The oldest man in the world, Air Mechanic Henry Allingham , British Veteran of World War I died on Saturday aged 113, in his sleep.
John Burns writes the most lyrical obit in the New York Times
An iconic figure to many in Britain, Mr. Allingham did wartime service including stints on land, in the air and at sea. In 1915, he flew as an observer and gunner in the Royal Naval Air Service, hunting zeppelins over the North Sea. He was aboard one of the Royal Navy ships that fought in the Battle of Jutland in 1916, in which Britain lost 14 ships and 6,000 seamen.
He transferred to the western front in France the following year, where he was a mechanic transferred by the naval air service to the Royal Flying Corps, again flying as an observer and a gunner in sorties over the battlefields of the Somme. In later life, he recalled his time in the Somme trenches as the most searing of all his wartime memories.
He described standing in water up to his armpits, surrounded by the smell of mud and rotting flesh. “I saw too many things I would like to forget, but I will never forget them, I can never forget them,” he said.
Snowy-haired and bowed with age, Mr. Allingham carried a wreath of poppies on his lap at the remembrance ceremonies last November. Insisting he lay the wreath himself, he was wheeled forward to the plinth of the Cenotaph, the memorial to Britain’s war dead near Britain’s Defense Ministry, and was assisted by a military aide in placing the wreath.
For many years, according to family members, he buried his wartime memories, avoiding reunions and refusing even to discuss his experiences with his family.
But as he grew older, he relented, at least as far as agreeing to appear and speak in public. Even then, he continued to resist all efforts to depict him as a hero. On a visit to the Somme in 2006, he was asked how he wanted to be remembered. “I don’t,” he said. “I want to be forgotten. Remember the others.”
With a clear mind until his own death, Allingham could recall the funeral of Queen Victoria in 1901, the Wright brothers' first flight, and seeing WG Grace bat at the Oval in July 1903 – when he scored 15 and 19 in each innings.
He would attribute his longevity to "cigarettes, whisky and wild, wild women" then add that there had only been one woman for him – his beloved wife, who died in 1970.
His experience of the trenches came was when he was looking to salvage spares from the remains of aircraft that had been shot down. "We were moving forward at night," he would recall. "I was very apprehensive. It was dark. One of those nights you got where the night time seems to surround you. There were booby traps everywhere."
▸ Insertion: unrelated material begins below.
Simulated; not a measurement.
{"formula": "Gd2Mo2C3", "space_group": "C2/m", "property": "surface energy and work function", "of": {"face": "(0 0 1)", "termination": "Mo, with C at 0.29 Å beneath it as cut"}, "method": {"name": "r²SCAN on a slab", "program": "dft", "known_error": "In our r²SCAN tests on four faces of Fe and Ni, work functions were 0.25 to 1.0 eV too low, and Fe's mean surface energy matched measurement; other magnets' are untested."}, "notes": ["The slab was started in the crystal's magnetic order, and no other was tried at the face.", "The surface stress is rough: in our test on one face of a metal, it went from 0.8 to 1.9 N/m with the mesh and the thickness.", "The moments are sizes, for each element's outermost atoms, however deep those lie. Each is within a sphere whose radius is about 0.4 of its atom's shortest bond, so a change in that bond at the face changes the value by that alone.", "The cut breaks 20.0 Gd–Mo (3.57 Å), 10.0 Mo–C (2.15 Å), 10.0 Mo–Mo (2.86 Å) and 5.0 Gd–Gd (3.55 Å) bonds per nm², for the two new faces together.", "The slab is bare and stoichiometric. A learned potential (PET-OMat, with Tb for Gd) chose its cut and starting positions, from which r²SCAN relaxed it. A reconstruction may have been missed, and no other thickness was tried.", "The remaining notes are on the crystal's structure and ground state.", "r²SCAN can choose the wrong magnetic order in a metal."], "caution": "The crystal's structure or ground state is in some doubt; see the notes after the results.", "structure": {"cell": {"a": 11.896, "b": 3.365, "c": 5.773, "beta": 113.6}, "sites": [["Gd", "4i", 0.3917, 0, 0.1809], ["Mo", "4i", 0.1587, 0, 0.3238], ["C", "2a", 0, 0, 0], ["C", "4i", 0.2497, 0, 0.73]], "relaxed_in": "r²SCAN", "starting_structure": "a measured one from the Crystallography Open Database", "slab": {"atoms": 14, "thickness_A": 10.6, "surface_cell": {"a": 3.36, "b": 6.18, "gamma": 105.8}}}, "values": {"surface_energy_J_per_m2": 1.66, "work_function_eV": 3.86, "tensile_surface_stress_averaged_over_directions_N_per_m": 1.2, "outer_atoms_move_out_from_slab_middle_A": {"Mo": -0.13}, "moment_within_spheres_of_topmost_atoms_μB": {"Gd": 7.0}, "their_moment_within_spheres_in_the_crystal_μB": {"Gd": 6.96}}, "ground_state": {"method": "r²SCAN", "program": "dft", "energy_above_hull_meV_per_atom": 0, "magnetic_order": "antiferromagnetic"}, "notes_on_the_results": {"notes": ["The remaining notes are on the crystal's structure and ground state.", "Learned potentials relaxed some other structures of this formula and put them higher, and DFT didn't calculate them, so one may still be lower."]}, "run_times": {"this_property": ["The learned potential PET-OMat, first guess at the structure, which DFT may not use (14 atoms): 9 s on 4 vCPUs (Intel Xeon).", "The learned potential PET-OMat, screening and relaxations of candidate slabs, 4 runs: from 30 s (at most 96 atoms, 1 face) to 3.7 min (at most 96 atoms, 13 faces) on 16 vCPUs (AMD EPYC), summing to 6.5 min.", "r²SCAN relaxation in a fixed cell, 4 runs (spin-polarised, cell with vacuum, 6 steps): from 40 s (14 atoms, 66 k-points) to 2.8 min (28 atoms, 44 k-points) on 16 vCPUs, summing to 8.0 min.", "r²SCAN single point, 7 runs (spin-polarised): from 26 s (14 atoms, 153 k-points, cell with vacuum) to 7.9 min (70 atoms, 42 k-points, cell with vacuum) on 16 vCPUs, summing to 15 min.", "Together these used 7.9 vCPU-hours.", "These runs were for 4 cuts of its faces together."]}}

Suddenly his foothold gave way: "I fell into a shell hole. It was full of arms, legs, ears, dead rats – a lot of dead, rotten flesh. I was up to my armpits in water. I can't describe the smell of flesh and mud mixed up together. I turned to my left, and that's what saved me. It got shallower to the left, and I was able to lift myself out of the water. I lay there in the dark, not daring to move, cold and with my uniform stinking. I was frightened. I was scared. I was so relieved when it finally got light and I could move."
Despite such a gruesome experience, Allingham counted himself fortunate: "I think I had an angel hanging over my shoulders. I still do, I hope."